• **Passage for review**
Though "it is evident that there is connected with Spiritualism an agency that is able to manifest power and strength beyond anything that human beings, unaided, are able to exert" and, that "the same agency possesses intelligence beyond the power of human minds", (11) that agency, of necessity could not be Spirit, because the human soul is not immortal and could not, therefore, become a spirit after the death of the physical body in which it had resided. The soul was not immortal because, if it had been, the Bible would have said so, and since the bible was the very word of God, the fact it wasn't stated in the Bible could only confirm that it wasn't true.
Smith, and the many others who derided Spiritualism in the first 50 or so years of the Movement, concluded, based on their understanding of the Bible, that what the Spiritualists believed were Spirits of those who had survived death, were in reality, fallen angels, evil spirits, who as agents of the devil, were sent to the world to destroy humankind's faithfulness to God.

• **Assigned task**
According to the passage on Spiritualism, what did Smith and the many others who derided the Movement base their conclusion on?

• **Given data**
c": 27.9, "static permittivity in the basal plane": 44.0, "electronic permittivity along c": 5.33, "refractive index along c": 2.31, "refractive index in the basal plane": 2.35}, "minus_measured": {"static permittivity along c": 1.4, "static permittivity in the basal plane": -1.0, "electronic permittivity along c": 0.73}, "vCPU_hours": 0.12, "longest_run": "Our DFT code, PBEsol DFPT Γ-point phonons, permittivity and Born charges with their ground state (10 atoms, 108 k-points, 144-point k-mesh for the field's response in a reduced basis): 1.7 min on 4 vCPUs (AMD EPYC)"}, {"method": "PBEsol", "program": "our DFT code", "structure_from": "r²SCAN", "calculation": "the electrons' response", "qualified_as": {"electronic permittivity along c": "on the structure from r²SCAN", "refractive index along c": "on the structure from r²SCAN, of the electrons alone, at long wavelengths; not at the measured wavelength", "refractive index in the basal plane": "on the structure from r²SCAN, of the electrons alone, at long wavelengths; not at the measured wavelength"}, "values": {"electronic permittivity along c": 5.19, "refractive index along c": 2.28, "refractive index in the basal plane": 2.33}, "minus_measured": {"electronic permittivity along c": 0.59}, "vCPU_hours": 0.11, "longest_run": "Our DFT code, PBEsol DFPT permittivity and Born charges with their ground state (10 atoms, 108 k-points, 144-point k-mesh for the field's response in a reduced basis): 99 s on 4 vCPUs (Intel Xeon)"}, {"method": "revPBE", "program": "our DFT code", "structure_from": "revPBE", "calculation": "the dielectric response", "qualified_as": {"refractive index along c": "of the electrons alone, at long wavelengths; not at the measured wavelength", "refractive index in the basal plane": "of the electrons alone, at long wavelengths; not at the measured wavelength"}, "values": {"static permittivity along c": 22.4, "static permittivity in the basal plane": 40.8, "electronic permittivity along c": 4.83, "refractive index along c": 2.2, "refractive index in the basal plane": 2.28}, "minus_measured": {"static permittivity along c": -4.1, "static permittivity in the basal plane": -4.2, "electronic permittivity along c": 0.23}, "vCPU_hours": 0.098, "longest_run": "Our DFT code, revPBE DFPT Γ-point phonons, permittivity and Born charges with their ground state (10 atoms, 108 k-points, 144-point k-mesh for the field's response in a reduced basis): 88 s on 4 vCPUs (AMD EPYC)"}, {"method": "RPBE", "program": "our DFT code", "structure_from": "RPBE", "calculation": "the dielectric response", "qualified_as": {"refractive index along c": "of the electrons alone, at long wavelengths; not at the measured wavelength", "refractive index in the basal plane": "of the electrons alone, at long wavelengths; not at the measured wavelength"}, "values": {"static permittivity along c": 21.3, "static permittivity in the basal plane": 39.8, "electronic permittivity along c": 4.75, "refractive index along c": 2.18, "refractive index in the basal plane": 2.27}, "minus_measured": {"static permittivity along c": -5.2, "static permittivity in the basal plane": -5.2, "electronic permittivity along c": 0.15}, "vCPU_hours": 0.099, "longest_run": "Our DFT code, RPBE DFPT Γ-point phonons, permittivity and Born charges with their ground state (10 atoms, 108 k-points, 144-point k-mesh for the field's response in a reduced basis): 89 s on 4 vCPUs (AMD EPYC)"}], "GGAs with dispersion forces": [{"method": "PBE+D3", "program": "our DFT code", "structure_from": "PBE+D3", "calculation": "the dielectric response", "qualified_as": {"refractive index along c": "of the electrons alone, at long wavelengths; not at the measured wavelength", "refractive index in the basal plane": "of the electrons alone, at long wavelengths; not at the measured wavelength"}, "values": {"static permittivity along c": 26.2, "static permittivity in the basal plane": 42.0, "electronic permittivity along c": 5.18,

• **Solution**
Their understanding of the Bible.